▶ _To do_:
Using the wiki page on regular expressions in Writer, answer these questions, one numbered line each.
1. What date and time does the page give for its revision?
2. Which section number in the contents list covers literal characters?
3. According to the introduction, which section might more experienced users find worthwhile?

Difference between revisions of "Documentation/How Tos/Regular Expressions in Writer"

Revision as of 20:18, 31 October 2007

1 Introduction
2 Where regular expressions may be used in OOo
3 A Simple Example
4 The least you need to know about regular expressions
5 How Regular Expressions are applied in OpenOffice.org
6 Literal characters
7 Special characters
8 Single character match . ?
9 Repeating match + * {m,n}
10 Positional match ^ $ \< \>
11 Alternative matches | [...]
12 POSIX bracket expressions [:alpha:] [:digit:] etc..
13 Full list of OOo regular expressions
14 Troubleshooting and Weird Things in OOo regular expressions

Introduction

In simple terms regular expressions are a clever way to find & replace text. Regular expressions can be both powerful and complex, and it is easy for inexperienced users to make mistakes. We shall only describe some basics here, to allow an inexperienced user to get started.. (But more experienced users might find the Troubleshooting section at the end worthwhile).

▶ _Extracted records_:

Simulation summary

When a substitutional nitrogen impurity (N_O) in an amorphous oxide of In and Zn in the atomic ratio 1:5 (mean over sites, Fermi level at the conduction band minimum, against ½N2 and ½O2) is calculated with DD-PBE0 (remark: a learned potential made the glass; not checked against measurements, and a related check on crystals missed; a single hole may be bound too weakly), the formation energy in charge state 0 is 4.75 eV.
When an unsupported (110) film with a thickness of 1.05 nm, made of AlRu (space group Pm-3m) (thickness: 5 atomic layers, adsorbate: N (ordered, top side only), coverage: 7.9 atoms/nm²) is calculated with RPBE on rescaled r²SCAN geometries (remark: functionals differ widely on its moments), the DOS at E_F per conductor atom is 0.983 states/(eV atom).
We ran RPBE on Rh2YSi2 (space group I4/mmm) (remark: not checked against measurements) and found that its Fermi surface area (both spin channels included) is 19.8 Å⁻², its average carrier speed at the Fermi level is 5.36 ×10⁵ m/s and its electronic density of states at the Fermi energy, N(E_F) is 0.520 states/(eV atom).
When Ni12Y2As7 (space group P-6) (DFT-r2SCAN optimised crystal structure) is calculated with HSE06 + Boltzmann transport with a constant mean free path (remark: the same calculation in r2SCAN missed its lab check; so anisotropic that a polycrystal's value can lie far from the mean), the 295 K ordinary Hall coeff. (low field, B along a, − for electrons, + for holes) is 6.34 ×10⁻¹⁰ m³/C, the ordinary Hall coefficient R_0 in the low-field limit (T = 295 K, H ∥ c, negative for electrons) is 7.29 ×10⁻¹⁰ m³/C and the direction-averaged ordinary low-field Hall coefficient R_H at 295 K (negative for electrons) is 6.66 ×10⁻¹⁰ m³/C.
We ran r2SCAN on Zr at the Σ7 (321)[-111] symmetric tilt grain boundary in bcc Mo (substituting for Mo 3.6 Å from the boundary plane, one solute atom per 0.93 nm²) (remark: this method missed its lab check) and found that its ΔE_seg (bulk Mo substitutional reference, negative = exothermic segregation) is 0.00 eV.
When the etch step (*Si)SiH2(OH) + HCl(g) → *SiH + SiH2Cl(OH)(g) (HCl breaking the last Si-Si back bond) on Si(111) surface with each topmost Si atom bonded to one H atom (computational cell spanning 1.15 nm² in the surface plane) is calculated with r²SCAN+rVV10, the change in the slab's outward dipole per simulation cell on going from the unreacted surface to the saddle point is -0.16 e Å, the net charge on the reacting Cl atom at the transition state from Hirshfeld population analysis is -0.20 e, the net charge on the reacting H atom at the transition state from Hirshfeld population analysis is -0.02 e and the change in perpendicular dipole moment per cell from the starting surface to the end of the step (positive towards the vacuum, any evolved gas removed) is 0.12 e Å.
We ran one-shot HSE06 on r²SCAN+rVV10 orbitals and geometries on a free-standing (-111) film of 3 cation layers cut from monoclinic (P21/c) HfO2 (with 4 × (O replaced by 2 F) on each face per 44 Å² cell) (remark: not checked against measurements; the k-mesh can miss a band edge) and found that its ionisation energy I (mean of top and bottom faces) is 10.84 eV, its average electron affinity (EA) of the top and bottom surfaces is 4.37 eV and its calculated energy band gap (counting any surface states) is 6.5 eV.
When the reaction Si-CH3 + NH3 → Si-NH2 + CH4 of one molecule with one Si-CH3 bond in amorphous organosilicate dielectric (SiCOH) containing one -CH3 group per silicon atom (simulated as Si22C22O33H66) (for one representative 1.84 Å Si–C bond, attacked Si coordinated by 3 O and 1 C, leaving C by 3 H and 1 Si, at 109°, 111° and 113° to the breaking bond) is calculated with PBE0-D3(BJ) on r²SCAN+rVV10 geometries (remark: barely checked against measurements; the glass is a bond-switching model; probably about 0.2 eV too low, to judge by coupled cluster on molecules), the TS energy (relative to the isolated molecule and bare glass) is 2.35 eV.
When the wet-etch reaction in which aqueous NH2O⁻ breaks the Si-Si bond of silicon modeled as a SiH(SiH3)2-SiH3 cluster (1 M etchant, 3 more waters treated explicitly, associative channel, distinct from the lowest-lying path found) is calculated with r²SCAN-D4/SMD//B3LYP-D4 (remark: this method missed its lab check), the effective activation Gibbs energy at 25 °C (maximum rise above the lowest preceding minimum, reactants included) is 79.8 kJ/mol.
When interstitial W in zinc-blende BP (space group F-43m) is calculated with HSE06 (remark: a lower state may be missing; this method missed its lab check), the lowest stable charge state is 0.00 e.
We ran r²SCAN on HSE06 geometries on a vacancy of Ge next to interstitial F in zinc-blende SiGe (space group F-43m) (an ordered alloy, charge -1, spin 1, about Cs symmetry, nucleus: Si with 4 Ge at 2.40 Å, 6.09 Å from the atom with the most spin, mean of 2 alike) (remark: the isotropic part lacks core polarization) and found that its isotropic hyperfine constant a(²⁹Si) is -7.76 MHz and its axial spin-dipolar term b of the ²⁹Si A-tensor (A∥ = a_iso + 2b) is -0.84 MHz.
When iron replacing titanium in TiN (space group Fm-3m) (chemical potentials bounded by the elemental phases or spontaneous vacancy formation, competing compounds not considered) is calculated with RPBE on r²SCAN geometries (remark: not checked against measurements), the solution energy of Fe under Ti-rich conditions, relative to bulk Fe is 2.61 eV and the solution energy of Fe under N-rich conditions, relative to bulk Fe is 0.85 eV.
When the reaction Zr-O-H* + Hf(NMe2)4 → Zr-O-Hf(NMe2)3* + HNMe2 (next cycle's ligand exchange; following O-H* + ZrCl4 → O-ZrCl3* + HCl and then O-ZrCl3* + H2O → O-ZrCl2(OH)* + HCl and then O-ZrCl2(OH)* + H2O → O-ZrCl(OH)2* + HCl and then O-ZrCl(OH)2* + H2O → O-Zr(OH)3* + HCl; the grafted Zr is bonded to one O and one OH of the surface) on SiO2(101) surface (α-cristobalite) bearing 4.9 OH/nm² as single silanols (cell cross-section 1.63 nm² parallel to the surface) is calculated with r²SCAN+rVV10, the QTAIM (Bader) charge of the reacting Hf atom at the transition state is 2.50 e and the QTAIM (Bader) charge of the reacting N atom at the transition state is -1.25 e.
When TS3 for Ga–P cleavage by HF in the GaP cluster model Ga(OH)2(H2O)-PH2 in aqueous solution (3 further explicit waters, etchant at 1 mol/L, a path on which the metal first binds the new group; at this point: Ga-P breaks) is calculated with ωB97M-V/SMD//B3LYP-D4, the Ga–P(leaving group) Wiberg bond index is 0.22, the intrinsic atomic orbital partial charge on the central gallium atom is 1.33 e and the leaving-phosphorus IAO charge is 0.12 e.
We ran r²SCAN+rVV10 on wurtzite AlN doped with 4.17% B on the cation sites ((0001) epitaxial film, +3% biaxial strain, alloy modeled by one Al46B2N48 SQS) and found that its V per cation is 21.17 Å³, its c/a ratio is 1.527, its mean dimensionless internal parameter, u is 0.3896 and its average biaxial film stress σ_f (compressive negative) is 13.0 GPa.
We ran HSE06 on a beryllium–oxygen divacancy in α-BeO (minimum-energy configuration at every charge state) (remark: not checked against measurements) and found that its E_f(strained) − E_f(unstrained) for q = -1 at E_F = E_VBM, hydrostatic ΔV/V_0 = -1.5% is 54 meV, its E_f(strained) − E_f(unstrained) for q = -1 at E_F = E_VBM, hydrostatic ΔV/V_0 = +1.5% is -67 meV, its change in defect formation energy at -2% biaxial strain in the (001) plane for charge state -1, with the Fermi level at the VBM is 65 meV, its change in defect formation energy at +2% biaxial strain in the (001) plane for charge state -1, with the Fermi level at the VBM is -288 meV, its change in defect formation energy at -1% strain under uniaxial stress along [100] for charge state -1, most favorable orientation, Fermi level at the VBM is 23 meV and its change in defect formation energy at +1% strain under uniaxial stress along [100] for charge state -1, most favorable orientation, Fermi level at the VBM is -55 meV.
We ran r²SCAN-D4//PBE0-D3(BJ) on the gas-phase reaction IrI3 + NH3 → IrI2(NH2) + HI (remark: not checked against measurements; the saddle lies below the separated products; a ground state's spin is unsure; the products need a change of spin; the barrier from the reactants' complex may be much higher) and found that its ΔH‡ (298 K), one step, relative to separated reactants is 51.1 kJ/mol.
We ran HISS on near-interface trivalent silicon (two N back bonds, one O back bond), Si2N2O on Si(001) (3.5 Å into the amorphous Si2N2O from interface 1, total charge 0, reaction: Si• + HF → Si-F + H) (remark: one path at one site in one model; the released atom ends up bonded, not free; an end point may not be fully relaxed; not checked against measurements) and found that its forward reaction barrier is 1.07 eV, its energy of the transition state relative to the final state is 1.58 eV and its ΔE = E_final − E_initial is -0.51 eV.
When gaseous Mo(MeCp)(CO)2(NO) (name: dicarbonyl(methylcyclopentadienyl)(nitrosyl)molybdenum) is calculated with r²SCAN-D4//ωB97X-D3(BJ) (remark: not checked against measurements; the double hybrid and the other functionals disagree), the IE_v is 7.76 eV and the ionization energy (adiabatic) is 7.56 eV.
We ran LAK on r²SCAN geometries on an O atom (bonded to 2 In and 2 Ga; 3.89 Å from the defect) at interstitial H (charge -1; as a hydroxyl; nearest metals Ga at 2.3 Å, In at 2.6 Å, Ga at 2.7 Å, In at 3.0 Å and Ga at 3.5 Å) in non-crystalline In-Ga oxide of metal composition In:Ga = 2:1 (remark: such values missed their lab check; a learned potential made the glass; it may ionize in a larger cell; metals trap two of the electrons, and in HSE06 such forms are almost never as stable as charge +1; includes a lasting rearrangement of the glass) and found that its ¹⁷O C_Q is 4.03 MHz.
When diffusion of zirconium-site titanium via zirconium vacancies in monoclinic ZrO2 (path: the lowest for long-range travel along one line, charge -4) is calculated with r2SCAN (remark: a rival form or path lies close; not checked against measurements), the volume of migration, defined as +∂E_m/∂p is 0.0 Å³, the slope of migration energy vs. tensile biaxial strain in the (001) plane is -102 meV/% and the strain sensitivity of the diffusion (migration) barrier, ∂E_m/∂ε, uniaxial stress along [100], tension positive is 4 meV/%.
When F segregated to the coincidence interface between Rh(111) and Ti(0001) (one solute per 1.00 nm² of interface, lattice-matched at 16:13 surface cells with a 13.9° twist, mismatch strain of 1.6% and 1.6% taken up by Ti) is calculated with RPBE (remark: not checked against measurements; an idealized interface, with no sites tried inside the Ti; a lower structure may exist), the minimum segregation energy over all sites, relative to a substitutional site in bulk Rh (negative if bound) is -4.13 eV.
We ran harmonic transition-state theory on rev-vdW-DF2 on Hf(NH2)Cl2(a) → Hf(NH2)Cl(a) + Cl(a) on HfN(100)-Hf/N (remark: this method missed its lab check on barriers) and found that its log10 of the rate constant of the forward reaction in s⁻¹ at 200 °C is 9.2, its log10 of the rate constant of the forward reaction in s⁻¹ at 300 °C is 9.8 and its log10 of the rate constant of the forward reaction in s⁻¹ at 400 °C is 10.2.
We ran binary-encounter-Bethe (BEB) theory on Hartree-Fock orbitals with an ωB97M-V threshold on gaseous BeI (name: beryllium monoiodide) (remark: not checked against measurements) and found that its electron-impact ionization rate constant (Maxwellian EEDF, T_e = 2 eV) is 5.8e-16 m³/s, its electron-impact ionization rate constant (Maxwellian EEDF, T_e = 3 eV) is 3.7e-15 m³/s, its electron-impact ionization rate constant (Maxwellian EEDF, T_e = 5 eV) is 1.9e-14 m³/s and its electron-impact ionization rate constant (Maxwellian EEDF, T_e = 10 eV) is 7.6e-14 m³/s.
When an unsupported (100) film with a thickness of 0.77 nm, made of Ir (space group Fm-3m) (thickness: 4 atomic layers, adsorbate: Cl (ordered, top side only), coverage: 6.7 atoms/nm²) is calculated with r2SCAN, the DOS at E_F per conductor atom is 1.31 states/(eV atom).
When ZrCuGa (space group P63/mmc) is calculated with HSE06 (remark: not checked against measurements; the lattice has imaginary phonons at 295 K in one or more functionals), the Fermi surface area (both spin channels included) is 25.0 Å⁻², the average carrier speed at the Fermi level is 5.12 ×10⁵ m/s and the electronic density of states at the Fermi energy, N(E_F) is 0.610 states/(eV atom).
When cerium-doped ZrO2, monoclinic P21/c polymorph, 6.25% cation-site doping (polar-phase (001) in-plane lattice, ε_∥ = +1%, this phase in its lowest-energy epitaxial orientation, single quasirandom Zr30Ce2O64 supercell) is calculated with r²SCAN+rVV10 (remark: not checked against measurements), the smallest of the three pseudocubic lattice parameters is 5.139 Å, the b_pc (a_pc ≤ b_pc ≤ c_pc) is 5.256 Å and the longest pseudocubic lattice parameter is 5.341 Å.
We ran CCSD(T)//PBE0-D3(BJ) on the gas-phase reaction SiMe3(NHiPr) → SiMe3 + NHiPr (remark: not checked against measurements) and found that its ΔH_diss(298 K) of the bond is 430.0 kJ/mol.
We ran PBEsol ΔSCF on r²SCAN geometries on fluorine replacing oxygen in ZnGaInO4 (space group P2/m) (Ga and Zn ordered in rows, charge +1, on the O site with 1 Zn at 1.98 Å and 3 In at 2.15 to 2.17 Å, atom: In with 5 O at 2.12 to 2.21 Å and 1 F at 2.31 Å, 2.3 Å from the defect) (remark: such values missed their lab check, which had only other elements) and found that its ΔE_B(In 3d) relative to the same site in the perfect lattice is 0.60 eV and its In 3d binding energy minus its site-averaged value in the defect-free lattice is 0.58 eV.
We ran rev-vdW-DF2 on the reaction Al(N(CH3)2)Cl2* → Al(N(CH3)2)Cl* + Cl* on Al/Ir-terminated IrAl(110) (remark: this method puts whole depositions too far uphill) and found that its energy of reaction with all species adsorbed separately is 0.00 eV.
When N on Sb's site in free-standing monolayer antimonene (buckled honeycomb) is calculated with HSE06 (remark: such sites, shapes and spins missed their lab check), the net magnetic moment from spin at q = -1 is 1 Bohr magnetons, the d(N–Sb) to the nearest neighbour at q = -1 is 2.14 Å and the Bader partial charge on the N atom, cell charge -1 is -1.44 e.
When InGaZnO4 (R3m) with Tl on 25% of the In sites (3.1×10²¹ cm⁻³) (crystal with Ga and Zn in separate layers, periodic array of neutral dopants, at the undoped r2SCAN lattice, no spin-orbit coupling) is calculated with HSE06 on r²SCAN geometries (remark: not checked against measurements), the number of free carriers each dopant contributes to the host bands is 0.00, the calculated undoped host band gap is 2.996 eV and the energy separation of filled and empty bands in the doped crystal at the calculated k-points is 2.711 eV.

▶ _Answer box_:
1. The page gives 20:18, 31 October 2007 for its revision.
2. Section 6 covers literal characters.
3. More experienced users might find the Troubleshooting section at the end worthwhile.